Supplied text ▸
Malaysia: Motor insurance detariffication promotes innovation
Source: Asia Insurance Review | Jan 2018
Malaysia Motor Regulation
More innovative motor insurance products with lower prices are expected to be rolled out following the liberalisation of the motor tariff which came into effect on 1 July 1 2017, said the General Insurance Association of Malaysia (PIAM).
PIAM Deputy Chairman Chua Seck Guan said that car owners can now, for example, purchase the smart key insurance, or opt for additional coverage such as flood damage insurance at a lower premium. These products were not available in the previous tariff regime.
Bank Negara, the central bank, introduced the first phase of the Liberalisation of the Motor and Fire Tariff on 1 July 2016, which allowed insurers and takaful operators to offer new motor products and add-on covers at market-based pricing. In the second phase, which took effect on 1 July this year, premium pricing for comprehensive, third party, fire and theft motor insurance coverage was liberalised.
Cheaper premium now
PIAM Chairman Antony Lee said the recent floods in Penang revealed that only 2-4% of car owners had insurance coverage against damage by floods as the related insurance premium was rather expensive.

Task list ▸
**a)** According to the article on Malaysian motor insurance, what did the first phase of the Liberalisation of the Motor and Fire Tariff allow insurers and takaful operators to do?
**b)** Using the article on Malaysian motor insurance, explain in one or two sentences why only 2-4% of car owners had coverage against flood damage, as revealed by the recent floods in Penang.

Given data ▸
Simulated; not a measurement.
{"formula": "Ta2Ni2Au", "space_group": "P4/mbm", "property": "relaxed structure and formation energy", "method": {"name": "r²SCAN", "program": "our DFT code", "known_error": "On alloys and other crystals with few anions or none in our tests, it missed measured formation enthalpies by 0.05 eV per atom and volumes by 1.5% on average. Its competing phases and elements may have used any of our builds. Put on one zero, their energies agreed within 0.13 meV per atom in nine of ten, but about one magnetic run in fifty ended in another state."}, "notes": ["A learned potential took the relaxation's first steps, and DFT finished it. No distortion of lower symmetry was looked for, except any that an order of spins or orbitals brings, so the crystal may be unstable against one.", "The values with spin–orbit coupling rest on a further run, with no atom moved. All the others leave it out. In our tests on six compounds, our DFT code and VASP differed by 0.01 eV per atom on average in the coupling's effect on the formation energy.", "The hull is built from a list of measured and predicted phases of these elements, in the same method. Most of those were relaxed by a learned potential and then loosely by DFT, which in a few left the potential's cell as it was.", "In our tests the cohesive energies of 22 transition metals missed by 0.4 eV per atom on average, and a compound carries its elements' errors in proportion.", "The states at the Fermi level are averaged over about 0.1 eV.", "The formation energy is relative to bcc Ta, ferromagnetic fcc Ni and fcc Au.", "Our list of phases has no other structure of this formula, so none was compared."], "structure": {"cell": {"a": 6.745, "c": 3.225}, "sites": [["Ta", "4g", 0.1701, 0.6701, 0], ["Ni", "4h", 0.3736, 0.8736, 0.5], ["Au", "2b", 0, 0, 0.5]], "relaxed_in": "r²SCAN", "before_relaxation": {"source": "a calculated one from the Alexandria database", "space_group": "P4/mbm", "cell": {"a": 6.83, "c": 3.234}, "sites": [["Ta", "4g", 0.1696, 0.6696, 0], ["Ni", "4h", 0.3738, 0.8738, 0.5], ["Au", "2b", 0, 0, 0.5]]}}, "values": {"formation_energy_eV_per_atom": -0.201, "energy_above_hull_meV_per_atom": 58, "cohesive_energy_eV_per_atom": 5.93, "band_gap_eV": 0.0, "states_at_fermi_level_per_eV_per_atom": 0.84, "unenhanced_sommerfeld_coefficient_mJ_per_K2_per_mol_of_atoms": 1.98, "density_g_per_cm3": 15.31, "volume_Å3_per_atom": 14.67, "magnetic_order": "none", "formation_energy_with_spin_orbit_eV_per_atom": -0.221, "band_gap_with_spin_orbit_eV": 0.0, "states_at_fermi_level_with_spin_orbit_per_eV_per_atom": 0.83, "dimensions_of_bonding": 3, "is_polar": false, "nearest_neighbours_Å": {"Ni–Ni": 2.41, "Ta–Ni": 2.52, "Ni–Au": 2.66}, "neighbours": {"Ta": "6 Ni (2 at 2.52 and 4 at 2.59 Å), 4 Au at 2.98 Å and 3 Ta (2 at 3.22 and 1 at 3.24 Å)", "Ni": "1 Ni at 2.41 Å, 6 Ta (2 at 2.52 and 4 at 2.59 Å) and 2 Au at 2.66 Å", "Au": "4 Ni at 2.66 Å, 8 Ta at 2.98 Å and 2 Au at 3.22 Å"}, "lowest_mixture_of_other_formulas": [{"formula": "TaNi3", "space_group": "I4/mmm", "share_of_atoms": 0.533, "formation_energy_eV_per_atom": -0.341, "structure_is_from": "the Materials Project"}, {"formula": "Ta3Au2", "space_group": "I4/mmm", "share_of_atoms": 0.433, "formation_energy_eV_per_atom": -0.172, "structure_is_by_analogy": true}, {"formula": "TaAu4", "space_group": "I4/mmm", "share_of_atoms": 0.033, "formation_energy_eV_per_atom": -0.062, "structure_is_from": "Alexandria"}], "energy_above_that_mixture_meV_per_atom": 58}, "notes_on_the_results": {"notes": ["No lower state came from starting with parallel or opposed spins."]}, "run_times": {"relaxation_and_ground_state": ["The learned potential PET-OMat, first guess at the structure, which DFT may not use (10 atoms): 8 s on 4 vCPUs (Intel Xeon).", "Our DFT code, r²SCAN single point, 15 runs: from 13 s (10 atoms, 216 k-points, light settings) to 81 s (20 atoms, 108 k-points, spin-polarised, light settings) on 4 vCPUs (Intel Xeon), summing to 8.8 min.", "Our DFT code, r²SCAN single point (20 atoms, 108 k-points, spin-polarised, light settings): 18 s on 16 vCPUs (Intel Xeon).", "Our DFT code, r²SCAN relaxation (10 atoms, 252 k-points, 6 steps): 31 s on 4 vCPUs (Intel Xeon).", "Our DFT code, r²SCAN single point with band energies (10 atoms, 300 k-points, bands at 168 k-points): 13 s on 16 vCPUs (Intel Xeon).", "Our DFT code, r²SCAN single point with density of states (10 atoms, 225 k-points, 1,800-point k-mesh for the density of states): 13 s on 16 vCPUs (Intel Xeon).", "Our DFT code, r²SCAN+SOC single point with density of states (10 atoms, 225 k-points, 1,800-point k-mesh for the density of states): 68 s on 16 vCPUs (Intel Xeon).", "Together these used 68 vCPU-minutes."]}}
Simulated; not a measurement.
{"formula": "In3AsSe3", "space_group": "Pmn2_1", "property": "orbital make-up of the electronic states", "method": {"name": "r²SCAN+rVV10, with Löwdin's projections of the states", "program": "our DFT code", "known_error": "In our tests on 61 crystals, our DFT code and VASP agreed within 0.05 eV on a centre and 1 point on a share nine times in ten, but another choice of orbitals often changes a share by 10 to 60% of itself, and typically moves a centre by 0.1 eV, or by 0.3 for an early metal's d and 0.7 for a metal's p."}, "notes": ["Our DFT code projects the states on free atoms' orbitals, made orthogonal by Löwdin's method, and our own script averages over energy, so counts and shares are approximate.", "A shell's centre is the mean energy of the middle 80% of its filled states, over all its element's atoms, and its marks are the means around their 10% and 90% points. Its count includes its share of the bonds, so a formally empty shell has one too.", "Energies are from the valence-band top, and states are counted down to −17 eV. A shell may have gaps between its marks, so its centre is a mean and needn't be a level. Weight in a distant band can pull a mark far out, and the centre too.", "The shares of the highest filled and the lowest empty state are means over any states that are degenerate with them. Those within 0.3 eV can differ, since a flatter band nearby can outweigh that state.", "The rest of the states lies in shells that aren't named, such as most elements' outer s, or in no orbital, as between the atoms.", "These states are calculated without spin–orbit coupling, which would split In 5p and Se 4p."], "caution": "Some of these results are doubtful; see the notes after them.", "structure": {"cell": {"a": 4.159, "b": 16.59, "c": 5.913}, "sites": [["In", "2a", 0, 0.0657, 0], ["In", "2a", 0, 0.3004, 0.0016], ["In", "2a", 0, 0.566, 0.0095], ["As", "2a", 0, 0.433, 0.2455], ["Se", "2a", 0, 0.1826, 0.2727], ["Se", "2a", 0, 0.7041, 0.2231], ["Se", "2a", 0, 0.9282, 0.2207]], "relaxed_in": "r²SCAN+rVV10", "starting_structure": "a calculated one from the Alexandria database"}, "values": {"filled_shells": {"In 5s": {"electrons_per_atom": 1.0, "centre_eV": -6.2, "lower_mark_eV": -12.3, "upper_mark_eV": -3.8}, "In 5p": {"electrons_per_atom": 1.6, "centre_eV": null, "lower_mark_eV": null, "upper_mark_eV": -1.6}, "As 4s": {"electrons_per_atom": 1.5, "centre_eV": -10.9, "lower_mark_eV": -12.8, "upper_mark_eV": -7.4}, "As 4p": {"electrons_per_atom": 3.8, "centre_eV": -2.85, "lower_mark_eV": -5.9, "upper_mark_eV": -1.1}, "Se 4p": {"electrons_per_atom": 4.5, "centre_eV": -2.59, "lower_mark_eV": -5.4, "upper_mark_eV": -0.9}}, "shares_within_0.3_eV_of_the_valence_band_top_percent": {"Se 4p": 95, "In 5p": 3, "As 4p": 1, "the rest": 1}, "shares_within_0.3_eV_of_the_conduction_band_bottom_percent": {"In 5s": 44, "Se 4p": 32, "As 4s": 7, "In 5p": 4, "As 4p": 3, "the rest": 11}, "shares_of_the_highest_filled_state_percent": {"Se 4p": 98, "In 5p": 1, "the rest": 1}, "shares_of_the_lowest_empty_state_percent": {"In 5s": 49, "Se 4p": 29, "As 4s": 7, "In 5p": 2, "As 4p": 1, "the rest": 12}}, "ground_state": {"method": "r²SCAN+rVV10", "program": "our DFT code", "energy_above_hull_meV_per_atom": 18, "magnetic_order": "none"}, "notes_on_the_results": {"notes": ["Part of In 5p lies far down, among the s bands, which pull its lower mark down to −12.7 eV, and can pull its centre too, which comes out at −4.97 eV, so neither is given as a value.", "At the conduction-band bottom the band is so light that few k-points lie near it, so the shares within 0.3 eV of it may be off by 10 points.", "The remaining notes are on the crystal's structure and ground state.", "At its size, the gap in r²SCAN+rVV10 is typically 20 to 40% too narrow, by our tests, and can be under half the real one."]}, "run_times": {"this_property": ["Our DFT code, r²SCAN+rVV10 single point with density of states (14 atoms, 105 k-points, 520-point k-mesh for the density of states): 73 s on 16 vCPUs (AMD EPYC)."]}}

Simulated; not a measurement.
{"formula": "Tl3Np2TiS6", "space_group": "C2/m", "property": "effective masses", "method": {"name": "r²SCAN without spin–orbit coupling or phonons, as the bare bands' conductivity masses, averaged over each edge's carriers at 300 K", "program": "The DFT code and BoltzTraP2 26.3.1", "known_error": "We have no test on magnets or on f bands, whose masses depend strongly on the functional."}, "notes": ["A carrier's mass is the harmonic mean over directions.", "The distance to the next band is the least at one k-point, among the states within 0.1 eV of the edge.", "A density-of-states mass is that of one band with both spins which would hold as many carriers.", "The moments are held in their order, which a real crystal may have lost at 300 K. Another order, even of nearly the same energy, can halve or double a heavy mass.", "In reality an actinide's 5f bands are much changed by spin–orbit coupling and by correlation, which are left out, so the figures for any edge that is made of them are only a rough guide.", "Coordinates of k are in the reciprocal axes of the conventional cell.", "The remaining notes are on the crystal's structure and ground state.", "A partly filled 5f shell has several states in r²SCAN, and a calculation can end in one that is up to 0.1 eV per atom above the lowest, with another gap and another ranking of the magnetic orders.", "The ground state's moments on neptunium are the spins alone, without the orbital moments that spin–orbit coupling brings. The real moments on neptunium, and their order, may be quite different, or they may vanish.", "r²SCAN puts the filled 5f levels of neptunium too high and the empty ones too low, so the real gap may be much wider than r²SCAN's.", "The ground state's two gaps alone don't show whether spin–orbit coupling has inverted the bands.", "With spin–orbit coupling a gap in r²SCAN is usually too narrow, unless the bands are inverted, so it needn't be nearer the real one than the gap without.", "r²SCAN can choose the wrong magnetic order, or give one to a crystal that really has none."], "caution": "Some of these results are doubtful; see the notes after them.", "structure": {"cell": {"a": 6.92, "b": 11.859, "c": 7.808, "beta": 106.28}, "sites": [["Tl", "2a", 0, 0, 0], ["Tl", "4g", 0, 0.3309, 0], ["Np", "4h", 0, 0.1694, 0.5], ["Ti", "2d", 0, 0.5, 0.5], ["S", "4i", 0.2611, 0, 0.6962], ["S", "8j", 0.221, 0.3452, 0.6951]], "relaxed_in": "r²SCAN", "starting_structure": "a calculated one from the Alexandria database"}, "values": {"electron_mass_mₑ": 1.0, "electron_masses_by_direction_mₑ": {"along a": 0.43, "along b": 2.3, "normal to the ab plane": 3.7}, "electron_density_of_states_mass_mₑ": 1.5, "effective_density_of_conduction_states_at_300_K_per_cm3": 4.8e+19, "conduction_bottom_at": "zone-boundary point k = (0.5, 0.5, 0)", "distance_to_the_next_conduction_band_of_its_spin_eV": 0.1, "distance_to_the_conduction_bottom_of_the_other_spin_eV": 0.41, "hole_mass_mₑ": 2.2, "hole_masses_by_direction_mₑ": {"at 4° from the normal to the bc plane": 1.3, "along b": 2.7, "at 4° from c": 4.6}, "hole_density_of_states_mass_mₑ": 1.8, "effective_density_of_valence_states_at_300_K_per_cm3": 5.9e+19, "valence_top_at": "zone-boundary point k = (0, 0, 0.5)", "distance_to_the_next_valence_band_of_its_spin_eV": 0.03, "distance_to_the_valence_top_of_the_other_spin_eV": 1.17}, "ground_state": {"method": "r²SCAN", "program": "dft", "energy_above_hull_meV_per_atom": 43, "magnetic_order": "ferromagnetic", "kind_of_order_is_decided_in_this_method": false}, "notes_on_the_results": {"notes": ["Spin–orbit coupling, which is left out, takes much of r²SCAN's gap, so the real masses may be far from these, and even several times lighter.", "HSE06 puts the conduction bottom near k = (0.7, 0, −0.46), so the electrons' masses may differ from these.", "The gap of these bands, 0.28 eV, is well under HSE06's, 1.21, so their edges may be other states than the real ones, or have other shapes.", "The real crystal may be a metal, without these band edges.", "The remaining notes are on the crystal's structure and ground state.", "The magnetic order is undecided, since the lowest states are too close to rank with confidence."]}, "run_times": {"this_property": ["r²SCAN single point with band energies, 6 runs (12 atoms, 160 k-points, spin-polarised): from 52 s (bands at 265 k-points) to 1.8 min (bands at 106 k-points) on 16 vCPUs, summing to 7.3 min.", "BoltzTraP2, band interpolation and Boltzmann transport (12 atoms, 8 bands, 669 irreducible k-points): 33 s on 4 vCPUs (AMD EPYC).", "Together these used 2.0 vCPU-hours."]}}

Answers per task ▸
**a)** Offer new motor products and add-on covers at market-based pricing.

**b)** Few car owners had this coverage because the related insurance premium was rather expensive, according to PIAM Chairman Antony Lee.